Work task: Among the entries below, only the lines starting at the one with "trigonal Zr3S2Se4 [P3m1, no." and ending at the one with "remark: doubtful: the", both included, are to be printed exactly.
____
When the gas-phase dissociation HfCl(OEt)⁺ → Hf(OEt) + Cl⁺ is calculated with ωB97M-V//ωB97X-D3(BJ) (remark: not checked against measurements), the E_diss at 0 K is 11.35 eV. We ran ωB97M-V//ωB97X-D3(BJ) on the Mg(OH) + OH⁺ product channel in the gas-phase dissociation of Mg(OH)2⁺ (remark: not checked against measurements) and found that its E_diss at 0 K is 7.31 eV. When the gas-phase dissociation AlMe(OEt)⁺ → Al(OEt)⁺ + CH3 is calculated with ωB97M-V//ωB97X-D3(BJ) (remark: not checked against measurements), the E_diss at 0 K is 3.80 eV. When the gas-phase dissociation MoO(NMe2)2⁻ → Mo(NMe2)2 + O⁻ is calculated with ωB97M-V//ωB97X-D3(BJ) (remark: not checked against measurements), the E_diss at 0 K is 5.98 eV. When the gas-phase dissociation SiH3(OCH2CF3)⁺ (in loosely held pieces) → SiH2(OCH2CF3) + H⁺ is calculated with ωB97M-V//ωB97X-D3(BJ) (remark: not checked against measurements), the E_diss at 0 K is 7.06 eV. We ran ωB97M-V//ωB97X-D3(BJ) on LaCl2⁺ formation from gaseous LaCl3⁺ by neutral loss of Cl (remark: not checked against measurements) and found that its E_diss at 0 K is 1.12 eV. When elimination of a neutral F atom from the gas-phase C6F14⁺ cation, with rearrangement of the resulting CF3CF2CFCF2CF2CF3⁺ (parent molecule: perfluorohexane) is calculated with ωB97M-V//ωB97X-D3(BJ) (remark: not checked against measurements), the E_diss at 0 K is 2.36 eV. We ran ωB97M-V//ωB97X-D3(BJ) on the gas-phase reaction AsFCl2⁻ → AsFCl + Cl⁻ (remark: not checked against measurements) and found that its E_diss at 0 K is 1.34 eV. When the gas-phase dissociation LuOCl⁺ → LuCl⁺ + O is calculated with ωB97M-V//ωB97X-D3(BJ) (remark: not checked against measurements), the E_diss at 0 K is 3.98 eV. We ran ωB97M-V//ωB97X-D3(BJ) on gas-phase fragmentation of the PdH2⁻ anion to PdH⁻ and atomic hydrogen (remark: not checked against measurements) and found that its E_diss at 0 K is 2.36 eV. We ran ωB97M-V//ωB97X-D3(BJ) on IF2⁺ formation from gaseous IF3⁺ by neutral loss of F (remark: not checked against measurements) and found that its E_diss at 0 K is 1.73 eV. When the gas-phase dissociation ZnH(OH)⁺ → Zn(OH)⁺ + H is calculated with ωB97M-V//ωB97X-D3(BJ) (remark: not checked against measurements), the E_diss at 0 K is 1.53 eV. We ran ωB97M-V//ωB97X-D3(BJ) on the gas-phase dissociation CHClBrI⁺ (rearranged) → CClBrI + H⁺ (remark: not checked against measurements) and found that its E_diss at 0 K is 7.83 eV. We ran ωB97M-V//ωB97X-D3(BJ) on the gas-phase dissociation ZrCpCl⁻ → ZrCl⁻ + Cp (remark: not checked against measurements; a ground state's spin is unsure) and found that its E_diss at 0 K is 4.53 eV. We ran ωB97M-V//ωB97X-D3(BJ) on the gas-phase dissociation GeH(NH2)⁻ → Ge(NH2)⁻ + H (remark: not checked against measurements) and found that its E_diss at 0 K is 2.87 eV. When the gas-phase dissociation Nb(OH)2⁺ → Nb(OH) + OH⁺ is calculated with ωB97M-V//ωB97X-D3(BJ) (remark: not checked against measurements), the E_diss at 0 K is 11.58 eV. When Ag(PH3)⁺ formation from gaseous AgCl(PH3)⁺ by neutral loss of Cl is calculated with ωB97M-V//ωB97X-D3(BJ) (remark: not checked against measurements), the E_diss at 0 K is 0.73 eV. We ran ωB97M-V//ωB97X-D3(BJ) on gas-phase fragmentation of the GeFBr⁻ anion to GeBr⁻ and atomic fluorine (remark: not checked against measurements) and found that its E_diss at 0 K is 5.27 eV. When the gas-phase dissociation AlMe3(SMe2)⁺ → AlMe2(SMe2) + CH3⁺ is calculated with ωB97M-V//ωB97X-D3(BJ) (remark: not checked against measurements), the E_diss at 0 K is 5.52 eV. We ran ωB97M-V//ωB97X-D3(BJ) on the gas-phase dissociation AlH(OiPr)⁻ → AlH⁻ + OiPr (remark: not checked against measurements) and found that its E_diss at 0 K is 4.51 eV. When the gas-phase dissociation Fe(CO)4(CNMe)⁺ → Fe(CO)4⁺ + CNMe (CNMe: methyl isocyanide) is calculated with ωB97M-V//ωB97X-D3(BJ) (remark: not checked against measurements; far from the other functionals; the double hybrid and the other functionals disagree; a ground state's spin is unsure), the E_diss at 0 K is 2.03 eV. When the gas-phase reaction GeOI2⁻ → GeOI + I⁻ is calculated with ωB97M-V//ωB97X-D3(BJ) (remark: not checked against measurements), the E_diss at 0 K is 1.76 eV. When I⁺ formation from RuI⁺ by Ru loss in the gas phase is calculated with ωB97M-V//ωB97X-D3(BJ) (remark: not checked against measurements; includes a large, rough spin-orbit shift; an atom's spin-orbit lowering may be too small), the E_diss at 0 K is 5.05 eV. When the gas-phase dissociation Nb(O)Me3⁺ → NbMe3⁺ + O is calculated with ωB97M-V//ωB97X-D3(BJ) (remark: not checked against measurements), the E_diss at 0 K is 5.03 eV.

hexagonal SrZn5 [P6/mmm, no. 191] by HSE06 => density of states within about 0.2 eV of the Fermi level 0.307 states/eV per atom
tetragonal WPtAu [P4/nmm, no. 129] by PBEsol => density 20.09 g/cm³, mean distance to the nearest neighbour 2.724 Å, lattice constant a 2.779 Å, lattice constant c 12.33 Å, mean distance from the Au site to its 12 nearest neighbours 2.876 Å
tetragonal CsKMnF2Cl4 [I-4m2, no. 119] by PBEsol => magnetic moment 0.33 μB/atom
tetragonal Ca2SrTi2O7 [I4/mmm, no. 139] by r2SCAN => hole mass (harmonic mean over directions) 1.289 m_e
rhombohedral La3Zn3SiGe2 [R32, no. 155] by LDA => formation energy -0.69 eV/atom
orthorhombic CsRbLi4P2 [Pmm2, no. 25] by HSE06 => calculated band gap 1.49 eV
Ru2CoCu [R-3m] by r2SCAN+rVV10 => density of states within about 0.2 eV of the Fermi level 1.018 states/eV per atom, mean Fermi velocity 3.935 10⁵ m/s, spin polarisation near the Fermi level 3.06 %, largest spin moment on one atom 1.933 μB
FeMn3B2 [Fmm2], -1% biaxial strain in the (001) plane by r2SCAN => volume 8.4 Å³/atom
Mg3HgTe4 [P-43m], +3% uniaxial strain along [001] by HSE06 => density 4.738 g/cm³, mean distance to the nearest neighbour 2.809 Å, shortest distance from Te to its first shell of neighbours 2.802 Å, longest distance from Te to its first shell of neighbours 2.853 Å, mean transverse strain -1.162 %
tetragonal Sr2CdO3 [I4/mmm, no. 139], P = 4 GPa by PBEsol (remark: without LO-TO splitting) => highest zone-center phonon 498 cm-1
tetragonal NbRh3Ga2 [P4/mmm, no. 123] by r2SCAN => density 10.54 g/cm³, mean distance to the nearest neighbour 2.612 Å, lattice constant a 2.912 Å, lattice constant c 10.05 Å, mean distance from the Nb site to its 12 nearest neighbours 2.843 Å
tetragonal CoNiIn2 [P4/mmm, no. 123] by PBEsol+DMFT => largest lasting moment of a d shell in the paramagnet 0.495 μB, largest instantaneous moment of a d shell 1.433 μB, mass enhancement of the quasiparticles 1.814
orthorhombic ordered TiTa0.5Nb1.5 [Cmmm, no. 65], in the Ti2TaMo3 lattice by PET-OMAD-S (machine-learned potential) (remark: without LO-TO splitting) => highest zone-center phonon 253 cm-1
tetragonal TiTa2Nb3 [P4/mmm, no. 123], +1.5% [110] uniaxial strain by CHGNet 0.3.0 (machine-learned potential) => volume 18.2 Å³/atom
rhombohedral NaAlHf2O6 [R3, no. 146] by r2SCAN+rVV10 (remark: doubtful) => hole mass (harmonic mean over directions) 3.241 m_e
hexagonal ScPdP [P-62m, no. 189] by HISS => calculated band gap 0.00 eV
rhombohedral TiV2C2 [R-3m, no. 166] by PBEsol => lowest optical phonon at the zone centre (negative if imaginary) 164.6 cm⁻¹, resistivity from phonons at 300 K (in the basal plane) 22.21 μΩ cm, resistivity from phonons at 300 K (along c) 26.52 μΩ cm, electron-phonon coupling constant λ 0.187, electrons' mean free path at 300 K 10.84 nm
tetragonal cupric oxide [P42/mmc, no. 131] by LDA => volume 10.3 Å³/atom [expt.: CuO (C2/c): volume 10.13 Å³/atom (diffraction)]
orthorhombic ordered WSi1.75Ge0.25 [Imm2, no. 44] by BLYP (remark: doubtful: it includes the strain energy of another functional's geometry) => energy of mixing from WSi2 and WGe2 in the I4/mmm structure 11.93 meV/atom
Sc2Ti4C3 [C2/m] by HSE06 => density of states within about 0.2 eV of the Fermi level 0.483 states/eV per atom, shear modulus (Hill average) 74.95 GPa, Young's modulus (Hill average) 185.4 GPa, Poisson's ratio (Hill average) 0.237, longitudinal speed of sound in a polycrystal 7.297 km/s, transverse speed of sound in a polycrystal 4.285 km/s
TaTi3CN3 [P-6m2] by PBEsol (remark: without LO-TO splitting) => highest zone-center phonon 663 cm-1
trigonal Zr3S2Se4 [P3m1, no. 156] by r2SCAN+D3(BJ) => density 4.907 g/cm³, mean distance to the nearest neighbour 2.632 Å, lattice constant a 3.746 Å, lattice constant c 18.20 Å, mean distance from the Zr site to its 6 nearest neighbours 2.647 Å
tetragonal Hf2Pb [I4/mmm, no. 139] by PBEsol => density of states within about 0.2 eV of the Fermi level 0.488 states/eV per atom, mean Fermi velocity 3.598 10⁵ m/s
alpha-SnS [Pnma], -2.25% uniaxial strain along [010], other dimensions held by HSE06 => calculated smallest direct gap 1.561 eV, energy relative to the unstrained cell 3.219 meV/atom, uniaxial stress, positive in tension -1.856 GPa [expt.: unstrained SnS (alpha-SnS, orthorhombic Pnma): smallest direct gap 1.3 eV (single crystal, 300 K, spectroscopic ellipsometry)]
DFT results

CoFe (Cmmm), (100) surface, 4.2 Å film
functional: PBEsol
DOS within ~0.2 eV of EF: 1.390 states/eV per atom
highest spin moment of any atom: 2.915 μ_B

manganese bismuth (MnBi) (P6_3/mmc), (10-10) slab, thickness t = 11.0 Å
functional: PBEsol
DOS within ~0.2 eV of EF: 0.523 states/eV per atom
spin polarisation near the Fermi level: 0.01 %
highest spin moment of any atom: 3.515 μ_B

ThCr2Si2-type BaRh2As2 (I4/mmm), (101) surface, 11.5 Å film
functional: LDA
DOS within ~0.2 eV of EF: 0.515 states/eV per atom

Fe2CoNi (P4/mmm), (110) surface, 8.1 Å film
functional: AM05
remark: doubtful: the cells may differ in a second way, such as a distortion that only some of them made, so their differences needn't come from the stated change
DOS within ~0.2 eV of EF: 0.832 states/eV per atom
spin polarisation near the Fermi level: -62.01 %
highest spin moment of any atom: 2.945 μ_B

TaNb(010) surface (Cmme), thickness t = 9.4 Å
functional: PW91
DOS within ~0.2 eV of EF: 1.435 states/eV per atom

AlCu (R-3m)
functional: PBEsol
DOS within ~0.2 eV of EF: 0.333 states/eV per atom

HfPtBi(110) surface (I4mm), thickness t = 12.1 Å
functional: r2SCAN
remark: doubtful
DOS within ~0.2 eV of EF: 0.495 states/eV per atom

TaCo2Ag(110) surface (Fm-3m), thickness t = 8.5 Å
functional: PBE
DOS within ~0.2 eV of EF: 0.858 states/eV per atom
____
Exercise result:
trigonal Zr3S2Se4 [P3m1, no. 156] by r2SCAN+D3(BJ) => density 4.907 g/cm³, mean distance to the nearest neighbour 2.632 Å, lattice constant a 3.746 Å, lattice constant c 18.20 Å, mean distance from the Zr site to its 6 nearest neighbours 2.647 Å
tetragonal Hf2Pb [I4/mmm, no. 139] by PBEsol => density of states within about 0.2 eV of the Fermi level 0.488 states/eV per atom, mean Fermi velocity 3.598 10⁵ m/s
alpha-SnS [Pnma], -2.25% uniaxial strain along [010], other dimensions held by HSE06 => calculated smallest direct gap 1.561 eV, energy relative to the unstrained cell 3.219 meV/atom, uniaxial stress, positive in tension -1.856 GPa [expt.: unstrained SnS (alpha-SnS, orthorhombic Pnma): smallest direct gap 1.3 eV (single crystal, 300 K, spectroscopic ellipsometry)]
DFT results

CoFe (Cmmm), (100) surface, 4.2 Å film
functional: PBEsol
DOS within ~0.2 eV of EF: 1.390 states/eV per atom
highest spin moment of any atom: 2.915 μ_B

manganese bismuth (MnBi) (P6_3/mmc), (10-10) slab, thickness t = 11.0 Å
functional: PBEsol
DOS within ~0.2 eV of EF: 0.523 states/eV per atom
spin polarisation near the Fermi level: 0.01 %
highest spin moment of any atom: 3.515 μ_B

ThCr2Si2-type BaRh2As2 (I4/mmm), (101) surface, 11.5 Å film
functional: LDA
DOS within ~0.2 eV of EF: 0.515 states/eV per atom

Fe2CoNi (P4/mmm), (110) surface, 8.1 Å film
functional: AM05
remark: doubtful: the cells may differ in a second way, such as a distortion that only some of them made, so their differences needn't come from the stated change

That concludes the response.